We are told that God loves all, but saves only some. How is this? Does it not take away from the faith in God’s love we might otherwise have? The way Christianity is usually preached, a Christian might say truly, “God loves me I know, but I am still afraid.”
So what is it that is more powerful than God’s love? “If God be for us, who can be against us?” asks Paul in Romans 8.31. What is the enemy that threatens us with real danger of eternal death despite the power of God’s love?
It is our own “free will,” apparently, which might reject God’s grace.
And how do we know if we have done that? Oh, the answers vary widely from those who say, “don’t worry, if you had done anything as drastic as that, you would know it” to those who say or imply that as long as we are living lives of sin, we have not accepted Christ, and are not saved. (And how little sin do you have to commit before you are no longer living a “life of sin”?)
Thus it is that the power of a conviction of God’s love can be set at naught.

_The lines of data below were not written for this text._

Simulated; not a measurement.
{"formula": "LaRh6Ga12", "space_group": "R-3m", "property": "orbital make-up of the electronic states", "method": {"name": "r²SCAN, with Löwdin's projections of the states", "program": "our DFT code", "known_error": "In our tests on 61 crystals, our DFT code and VASP agreed within 0.05 eV on a centre and 1 point on a share nine times in ten, but another choice of orbitals often changes a share by 10 to 60% of itself, and typically moves a centre by 0.1 eV, or by 0.3 for an early metal's d and 0.7 for a metal's p."}, "notes": ["Our DFT code projects the states on free atoms' orbitals, made orthogonal by Löwdin's method, and our own script averages over energy, so counts and shares are approximate.", "A shell's centre is the mean energy of the middle 80% of its filled states, over all its element's atoms, and its marks are the means around their 10% and 90% points. Its count includes its share of the bonds, so a formally empty shell has one too.", "Energies are from the Fermi level, and states are counted down to −12 eV, or −17 for La 5d, Ga 4s and Ga 4p. A shell may have gaps between its marks, so its centre is a mean and needn't be a level. Weight in a distant band can pull a mark far out, and the centre too.", "Densities of states are of both spins, and are converged to about 5%, except beside narrow peaks and in dips. Those at the Fermi level are averaged over about 0.1 eV, so beside a steep edge they take in its tail.", "The rest of the states lies in shells that aren't named, such as most elements' outer s, or in no orbital, as between the atoms. Most metals' empty p shells aren't projected on, so their neighbours' counts and shares take in part of that weight.", "The d shell of La is wide enough to take in part of the neighbours' states, so its weight in the filled states and at the Fermi level can be too high.", "The f shell of La is empty in the free atom, so its count is mixed in from other states, and its weight in the filled states and at the Fermi level depends much on the projection."], "values": {"filled_shells": {"La 5d": {"electrons_per_atom": 2.0, "centre_eV": -2.58, "lower_mark_eV": -7.2, "upper_mark_eV": -0.5}, "La 4f": {"electrons_per_atom": 0.2, "centre_eV": -1.31, "lower_mark_eV": -4.4, "upper_mark_eV": -0.2}, "Rh 4d": {"electrons_per_atom": 8.4, "centre_eV": -2.72, "lower_mark_eV": -4.9, "upper_mark_eV": -1.2}, "Ga 4s": {"electrons_per_atom": 1.0, "centre_eV": -6.78, "lower_mark_eV": -9.7, "upper_mark_eV": -2.6}, "Ga 4p": {"electrons_per_atom": 2.0, "centre_eV": -3.77, "lower_mark_eV": -8.2, "upper_mark_eV": -0.7}}, "states_at_the_fermi_level_per_eV_per_atom": 0.26, "mean_states_per_eV_per_atom_in_ranges_from_the_fermi_level": {"−1.5 to 0 eV": 0.54, "−0.3 to 0 eV": 0.27, "0 to 0.3 eV": 0.3, "0 to 1.5 eV": 0.49}, "shares_at_the_fermi_level_percent": {"Ga 4p": 47, "Rh 4d": 30, "Ga 4s": 8, "La 5d": 7, "La 4f": 3, "the rest": 5}, "states_at_the_fermi_level_per_eV_per_atom_of_its_element": {"La 5d": 0.35, "La 4f": 0.13, "Rh 4d": 0.25, "Ga 4s": 0.035, "Ga 4p": 0.19}}, "structure": {"cell": {"a": 11.319, "c": 8.556}, "sites": [["La", "3a", 0, 0, 0], ["Rh", "18h", 0.139, 0.861, 0.5875], ["Ga", "18g", 0.3838, 0, 0.5], ["Ga", "18h", 0.0923, 0.9077, 0.3176]], "relaxed_in": "r²SCAN", "starting_structure": "a calculated one from the Alexandria database"}, "ground_state": {"method": "r²SCAN", "program": "our DFT code", "energy_above_hull_meV_per_atom": 66, "magnetic_order": "none"}, "notes_on_the_results": {"notes": ["Within 1.5 eV of the Fermi level the density of states, per eV and atom and averaged over about 0.1 eV, is highest (1.30) at the upper end of that range. Within 1.5 eV of the Fermi level it is lowest (0.23) at +0.65 eV."]}, "run_times": {"this_property": ["Our DFT code, r²SCAN single point with density of states (19 atoms, 6×6×6 k-mesh, 10×10×10 k-mesh for the density of states): 84 s on 16 vCPUs (Intel Xeon)."]}}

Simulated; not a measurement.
{"formula": "La4SiBi2", "space_group": "I-42d", "property": "magnetic moments under pressure", "method": {"name": "r²SCAN+rVV10, from cells of slightly less and more volume with the shape and atoms relaxed, at 0 K", "program": "dft", "known_error": "In our tests of r²SCAN on three strongly magnetic metals, the net moment's fall with pressure was within 12% of the measured one in two of them, but three times too small in YFe₂, and in 29 crystals whose d ln m/d ln V was 1 or more, another meta-GGA found no magnetic order in half, and typically differed by a factor of two in the rest."}, "notes": ["The values leave out spin–orbit coupling."], "caution": "The crystal's structure or ground state is in some doubt; see the notes after the results.", "values": {"log_moment_slope_with_log_volume": 4.19, "hydrostatic_bulk_modulus_GPa": 49.3}, "structure": {"cell": {"a": 9.6, "c": 9.815}, "sites": [["La", "16e", 0.0685, 0.1952, 0.2941], ["Si", "4a", 0, 0, 0], ["Bi", "8d", 0.3878, 0.25, 0.125]], "relaxed_in": "r²SCAN+rVV10", "starting_structure": "a guess, made by putting other elements into a structure that a learned potential had relaxed, and scaling its cell"}, "ground_state": {"method": "r²SCAN+rVV10", "program": "dft", "energy_above_hull_meV_per_atom": 19, "magnetic_order": "ferromagnetic"}, "notes_on_the_results": {"notes": ["With 2% less and more volume (steps of 0.02 in ln V), and the shape and atoms relaxed, in the same magnetic order, the pressure changes by +1.02 and −0.95 GPa, which is a bulk modulus of 49.3 GPa. Each 1% of volume changes a by 0.29% and c by 0.43%.", "The integral of the spin density's size, which is 0.25 μB per atom, changes by −9.42% when squeezed and by +7.34% when stretched, so d ln m/d ln V is 4.19. The net moment changes by −0.141 and +0.107 μB per formula unit.", "The remaining notes are on the crystal's structure and ground state.", "DFT often gives a metal weak moments that the real one lacks, so this one's may not be real."]}, "run_times": {"this_property": ["r²SCAN+rVV10 relaxation in a fixed cell, 5 runs (14 atoms, 192 k-points, spin-polarised): from 72 s (1 step) to 2.9 min (4 steps) on 16 vCPUs (Intel Xeon), summing to 9.2 min."]}}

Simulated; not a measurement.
{"formula": "K2PbSeS", "space_group": "P2_1/m", "property": "refractive index and optical absorption", "method": {"name": "r²SCAN+rVV10 by independent particles, moved to HSE06's gap, without excitons, local fields, phonons or spin–orbit coupling", "program": "dft", "known_error": "In our tests on 54 crystals with direct gaps over 1.2 eV, it missed the refractive index measured below the gap by 3% on average, while Abbe numbers were about a quarter too high, and absorption near the edge was often only half the measured."}, "notes": ["If p, d or f levels of Pb form a band edge, spin–orbit coupling mixes them, which can brighten a weak or forbidden transition, though not one that parity forbids, and can shrink the spread between polarisations.", "The onsets share the error of HSE06's gap. In our tests on 150 semiconductors to which it gave 1 to 4 eV, HSE06 missed the measured gap by 0.3 eV on average, and was up to about 1 eV too narrow in ionic ones.", "The remaining notes are on the crystal's structure and ground state.", "With spin–orbit coupling a gap in r²SCAN+rVV10 is usually too narrow, so it needn't be nearer the real one than the gap without."], "caution": "Some of these results are doubtful; see the notes after them.", "structure": {"cell": {"a": 8.98, "b": 4.32, "c": 9.358, "beta": 102.68}, "sites": [["K", "2e", 0.1364, 0.25, 0.3932], ["K", "2e", 0.2935, 0.25, 0.9024], ["Pb", "2e", 0.5079, 0.25, 0.3603], ["Se", "2e", 0.6398, 0.25, 0.821], ["S", "2e", 0.7885, 0.25, 0.3453]], "relaxed_in": "r²SCAN+rVV10", "starting_structure": "a calculated one from the Alexandria database"}, "values": {"refractive_index_at_long_wavelengths": 2.29, "electronic_permittivity": 5.26, "refractive_index_at_589_nm": 2.74, "refractive_index_at_589_nm_by_polarisation": {"at 12° from a": 2.38, "at 25° from c": 2.9, "along b": 2.94}, "birefringence_at_long_wavelengths": 0.282, "birefringence_at_589_nm": 0.562, "abbe_number": null, "onset_of_direct_absorption_at_1_per_μm_eV": 2.0, "onset_above_band_gap_eV": 0.26, "onset_of_direct_absorption_at_10_per_μm_eV": 2.66, "direct_absorption_at_589_nm_per_μm": 4.9, "efficiency_of_an_ideal_solar_cell_0.5_μm_thick_by_direct_absorption_percent": 18.9}, "ground_state": {"method": "r²SCAN+rVV10", "program": "dft", "energy_above_hull_meV_per_atom": 37, "magnetic_order": "none"}, "notes_on_the_results": {"notes": ["Every transition is moved up by 0.33 eV, which makes the least direct gap 1.98 eV, as in HSE06. The band gap in HSE06 is 1.74 eV, and without phonons nothing is absorbed between the two.", "The transition across r²SCAN+rVV10's least direct gap, at Γ, is weak: its Kane energy 2|p|²/m is 0.38 eV, as a mean over polarisations. The first transition at that point whose mean Kane energy is 1 eV or more lies 1.00 eV higher.", "Some polarisation reaches 1 per μm at 1.98 eV, and at 2.85 eV all of them do, a spread of 0.87 eV. The first polarisation lies perpendicular to the ab plane and the last along a, 88° apart.", "Up to 9 eV, the mean ε₂, smoothed by 0.1 eV, has peaks of 4.7 at 2.9 eV, 7.8 at 3.5 eV and 6.7 at 5.2 eV.", "Light of 589 nm lies above the direct gap, so the index there is the real part of a complex one, which we haven't tested and which can change fast with the wavelength. The mean index rises by 0.3344 from 656 to 486 nm, for an Abbe number of 5.2, which doesn't count, since the crystal absorbs at or near those wavelengths.", "Sunlight (AM1.5G) offers 21.2 mA/cm² above the band gap of 1.74 eV, of which a film 500 nm thick on a mirror, with no reflection at its front, absorbs 14.3 by direct transitions. With only the radiative loss of a perfect absorber with that gap, a film's efficiency would be 18.9%.", "Spin–orbit coupling, which is left out, narrows the least direct gap by 0.17 eV, and may move the onsets by as much. The absorption at 589 nm could then be much stronger.", "The remaining notes are on the crystal's structure and ground state.", "Spin–orbit coupling narrows the gap in r²SCAN+rVV10 little, if at all. In our tests on such compounds of Pb, Bi or Po, that gap was typically 20 to 30% narrower than HSE06's, which may itself be too wide."]}, "run_times": {"this_property": ["HSE06 single point with band energies (10 atoms, 48 k-points, bands at 4 k-points): 55 s on 16 vCPUs (Intel Xeon).", "r²SCAN+rVV10 single point with independent-particle optics (10 atoms, 48 k-points, 115 bands, k·p interpolation between the k-points): 1.8 min on 4 vCPUs (Intel Xeon).", "r²SCAN+rVV10 single point with independent-particle optics (10 atoms, 48 k-points, 1 k-point for the optics, 21 empty bands): 55 s on 4 vCPUs (Intel Xeon).", "Together these used 25 vCPU-minutes."]}}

Belief that some will go to eternal hell negates the power of God’s love, stops it from being a force in our lives, relegates it to a little corner in a dark room, shaking alternately with fear and feeble hope: “yes, God loves me, but…” is its plaintive cry.
We cannot believe in God’s love strongly if we cannot believe in our inevitable salvation. Hell hanging over our heads thwarts everything God has to give us.